Each episode of “The Pursuit of Love” tracks the cousins as they attempt to navigate pending adulthood, and their routine becomes Linda falling for a man, deciding she’s in love, leaving Fanny to be with him, and then realizing that she hasn’t found happiness at all. “She was a wild and nervous creature, full of passion and longing,” Fanny (who serves as the series’ narrator) says of Linda, and Linda whole-heartedly throws herself into one relationship after another. Each man opens up a window into a different kind of world: Tony Kroesig (Freddie Fox), an Oxford student, banker’s son, and eventual member of the House of Lords; Christian Talbot (James Frecheville), an avowed Communist and ally to laborers, in particular those rising up during the Spanish Civil War; and Duke Fabrice de Sauveterre (Assaad Bouab), a wealthy Frenchman whose appreciation for fashion and art is balanced by his involvement in the French Resistance.

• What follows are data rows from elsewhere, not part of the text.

Calculated properties

HISS predicts that Ge_N in wurtzite GaN (total spin moment of 2 μB in the +1 charge state and 1 μB in the 0 charge state) (remark: such values missed their lab check) has an emission width at 0 K (hole capture at charge 0) of 0.39 eV.
optB88-vdW//rev-vdW-DF2 predicts that the reaction MoO2(acac)2* → MoO(acac)2* + O* on Mo(110) precovered with 9.1 H per nm² (1.75 nm² cell, acac: acetylacetonate) (remark: the same calculation in rev-vdW-DF2 missed its lab check on clean surfaces' barriers; the barrier may be too high, as the path starts above the reactants' lowest state; only an estimate, as no saddle converged; it binds differently on the clean surface) has an energy of the transition state less that on the clean surface, both relative to the gas of 0.81 eV.
rev-vdW-DF2//r²SCAN+rVV10 predicts that the reaction O-H* + AlH3(NMe3) → O-AlH2(NMe3)* + H2 (AlH3(NMe3) = trihydrido(trimethylamine)aluminium) on model SiOCH: methylated a-SiO₂, 2.8 Si-CH₃ nm⁻², 1.4 OH nm⁻² (supercell area of 1.45 nm²) (remark: r2SCAN+rVV10 missed its lab check on barriers; one patch of a glass that a learned potential made; the slab may have a lower form) has an activation barrier (from the adsorbed state) of 0.53 eV and a transition-state energy (relative to the separated reactants) of -0.23 eV.
scalar-relativistic MP2 predicts that a pair of neutral Be and Cs atoms in vacuum (lowest state identified, atoms colliding head-on, vs. initial relative kinetic energy) (remark: not checked against measurements) has a distance of closest approach (at 1000 eV) of 0.3841 Å and a distance of closest approach (at 3000 eV) of 0.238 Å.
HSE06 + one-dimensional multiphonon theory predicts that As on Si's site next to a vacancy of C in 4H-SiC (P63mc) (on the hexagonal site of C and the hexagonal site of Si, net spin 0 μB at charge +1 and 1 μB at charge 0) (remark: the carrier changes its orbital on the way; from an extrapolated curve; other routes probably dominate; such values missed their lab check badly, and real capture can be far faster) has a direct multiphonon capture cross-section at 300 K (electron capture at charge +1) of 1.4e-15 cm², a direct multiphonon capture cross-section at 150 K (electron capture at charge +1) of 1.6e-15 cm², a direct multiphonon capture cross-section at 450 K (electron capture at charge +1) of 1.5e-15 cm², a direct multiphonon capture coefficient at 300 K (electron capture at charge +1) of 2.8e-08 cm³/s and an activation energy of the capture cross-section near 300 K (electron capture at charge +1) of 0.00 eV.
DFT (r2SCAN) gives a Zn atom (neighbours O at 1.90, 1.92, 1.95 and 2.12 Å; nearest metal Zn at 2.82 Å; 2.53 Å from the defect) at interstitial H (charge +1; as a hydroxyl; nearest metals Zn at 2.4 Å, Zn at 2.5 Å, In at 2.6 Å, Ga at 2.9 Å and In at 3.0 Å) in a-InGaZnO₄ model prepared by cooling at 3 K/ps (remark: not checked against measurements; a learned potential made the glass; includes a lasting rearrangement of the glass; without the cell's charged background, about 0.2 eV higher per unit of positive charge; with the core hole its sign may differ) an initial-state Zn 1s binding-energy shift (relative to its element's mean in the defect-free film) of 0.30 eV and an initial-state Zn 1s binding-energy shift (relative to the same atom without the defect) of 0.32 eV.
DFT (r2SCAN) gives Hᵢ in RuTi intermetallic (Pm-3m) (lowest-energy site, H coordinated by 2 Ru and 2 Ti) (remark: rough, from a coarse k-mesh) a relaxation volume of 3.8 Å³.
HSE06 at r²SCAN's lattice gives the (Si_Zr–Ti_Zr) defect complex in monoclinic ZrO₂ (P2₁/c) (charge 0, C1 symmetry, local vibrational mode: the 3rd highest of 3) (remark: its lab check passed, but had no case like this; the structure may be metastable in r2SCAN; may lie within the host's longitudinal optical band) a harmonic wavenumber of 862 cm-1.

As Linda moves spontaneously through the world, Fanny stays put and worries; much of the tension of “The Pursuit of Love” comes from that imbalance. The arcs of supporting characters also rotate around Linda: the snarling Matthew, who West portrays with alternately hilarious absurdity (“Linda, you’re uneducated, thank God”) and unsettling rage; Fanny’s concerned uncle Davey (John Heffernan), whose wide grin belies his awareness of the social ruin Fanny faces if she gains a certain reputation; and the Radletts’ neighbor Lord Merlin (Andrew Scott), a “bright young thing” whose eccentric qualities (dying pigeons bright colors, letting a horse roam through his home) run parallel to his belief that society’s rules often subjugate women. Heffernan and Scott (this miniseries’ smoldering MVP) are particularly great together, and their characters offer two sides of the “moneyed gentleman” coin. A scene during which Davey and Merlin trade snide observations about how wealthy their peers are and dissolve into laughter over memories of gallivanting around Europe together is an absolute highlight, and an indicator of what “The Pursuit of Love” could have used more of: sardonic self-awareness to balance so much treacly sincerity.